For ext2 with 4-byte block numbers, if we use 4K blocks this gives a maximum file size of \((4096/4)^3\) 4 KB blocks, or 4.004 TB. This organization allows random access within a file with overhead \(O(logN)\) where \(N\) is the file size, which is vastly better than the \(O(N)\) overhead of the MS-DOS File Access Table system.
Inode structures are a reasonable compromise, they have (a) low overhead for small files, in terms of both disk seeks and allocated blocks, and (b) ability to represent sufficiently large files without excessive storage space or performance overhead.
22.2.4. Extents#
The ext2 and MS-DOS file systems use separate pointers to every data block in a file, located in inodes and indirect blocks in the case of ext2, and in the File Allocation Table in MS-DOS. However, a well-designed file system will attempt to allocate blocks to files sequentially to avoid disk seeks —if the first block in a file is block 100, it’s highly likely that the second will be 101, the third 102, etc.
We can take advantage of this to greatly compress the information needed to identify the blocks in a file - rather than having separate pointers to blocks 100,101,…120 we just need to identify the starting block (100) and the length (21 blocks). This is shown in Fig. 22.6, where five data blocks are identified by direct pointers in an inode. In Fig. 22.7, the same five data blocks are identified by a single extent. Why would we want to compress the information needed to organize the blocks in a file? Mostly for performance—although the code is more complicated, it will require fewer disk seeks to read from disk.

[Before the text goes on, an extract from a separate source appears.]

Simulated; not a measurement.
{"formula": "La4O4Se3", "space_group": "Amm2", "property": "surface energy and band edges", "of": {"face": "(0 0 1)", "terminations": ["half a plane of Se, with La at 1.90 Å beneath it as cut", "half a plane of Se, with Se at 0.61 Å beneath it as cut"]}, "method": {"name": "r²SCAN on a slab", "program": "dft"}, "notes": ["The cut leaves half of one plane on each side, and a face that ends in a whole plane can have very different values.", "The cut breaks 17.0 La–Se (3.21 to 3.24 Å) and 5.7 Se–Se (2.49 to 3.10 Å) bonds per nm², for the two new faces together.", "The slab's two sides differ, so its energy and stress are their means, and any pair of numbers is in the order of the terminations.", "The slab is bare and stoichiometric. A learned potential (PET-OMat) chose its cut.", "The remaining notes are on the crystal's structure and ground state.", "The gap in r²SCAN is typically 20 to 30% too narrow, by our tests."], "caution": "Some of these results are doubtful; see the notes after them.", "values": {"mean_surface_energy_J_per_m2": null, "ionisation_energy_eV": null, "electron_affinity_eV": null}, "structure": {"cell": {"a": 8.57, "b": 4.107, "c": 13.242}, "sites": [["La", "2a", 0, 0, 0], ["La", "2b", 0.5, 0, 0.0174], ["La", "4c", 0.2368, 0, 0.6844], ["O", "2a", 0, 0, 0.5864], ["O", "2b", 0.5, 0, 0.6148], ["O", "4c", 0.2439, 0, 0.0892], ["Se", "2a", 0, 0, 0.3105], ["Se", "4c", 0.3549, 0, 0.3568]], "relaxed_in": "r²SCAN", "starting_structure": "a measured one from the Crystallography Open Database", "slab": {"atoms": 66, "thickness_A": 19.9, "surface_cell": {"a": 8.21, "b": 8.57, "gamma": 90.0}}}, "ground_state": {"method": "r²SCAN", "program": "dft", "energy_above_hull_meV_per_atom": 0, "magnetic_order": "none"}, "notes_on_the_results": {"notes": ["As cut, the slab has an electric field inside, from a polar cut or from charge that passes between its sides, and it wasn't relaxed. Another termination of this face needn't have one. Such a field tilts a slab's levels, and makes its energy depend on its thickness. So its figures are unreliable, and none is given as a value."], "on_the_method": {"known_error": "None applies, since it gives no value."}}, "run_times": {"this_property": ["The learned potential PET-OMat, first guess at the structure, which DFT may not use (11 atoms): 9 s on 4 vCPUs (Intel Xeon).", "The learned potential PET-OMat, screening and relaxations of candidate slabs, 4 runs (at most 128 atoms): from 69 s (1 face) to 2.8 min (13 faces) on 16 vCPUs, summing to 6.6 min.", "r²SCAN single point, 19 runs: from 27 s (33 atoms, 15 k-points, cell with vacuum) to 17 min (110 atoms, 28 k-points, cell with vacuum) on 16 vCPUs (AMD EPYC), summing to 47 min.", "r²SCAN single point, 10 runs: from 14 s (11 atoms, 45 k-points) to 60 s (55 atoms, 2 k-points, cell with vacuum) on 4 vCPUs (AMD EPYC), summing to 5.5 min.", "r²SCAN relaxation in a fixed cell, 4 runs (cell with vacuum): from 50 s (44 atoms, 8 k-points, 6 steps) to 2.2 min (66 atoms, 8 k-points, 9 steps) on 16 vCPUs (AMD EPYC), summing to 6.1 min.", "r²SCAN single point with band energies, 2 runs (cell with vacuum): 3.3 min (66 atoms, 10 k-points, bands at 21 k-points) and 4.1 min (88 atoms, 6 k-points, bands at 14 k-points) on 16 vCPUs (AMD EPYC).", "r²SCAN single point with band energies, 2 runs (11 atoms, bands at 1 k-point): 13 s (48 k-points) and 13 s (45 k-points) on 4 vCPUs (AMD EPYC).", "HSE06 single point with band energies (11 atoms, 48 k-points, bands at 2 k-points): 33 s on 16 vCPUs (AMD EPYC).", "HSE06 single point, 2 runs (cell with vacuum): 22 min (44 atoms, 3 k-points) and 27 min (55 atoms, 2 k-points) on 16 vCPUs (AMD EPYC).", "Together these used 31 vCPU-hours.", "These runs were for 7 cuts of its faces together."]}}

This organization is the basis of extent-based file systems, where blocks in a file are identified via one or more extents, or (start,length) pairs. The inode (or equivalent) can contain space for a small number of extents; if the file grows too big, then you add the equivalent of indirect blocks - extents pointing to blocks holding more extents. Both Microsoft NTFS and Linux ext4 use this sort of extent structure.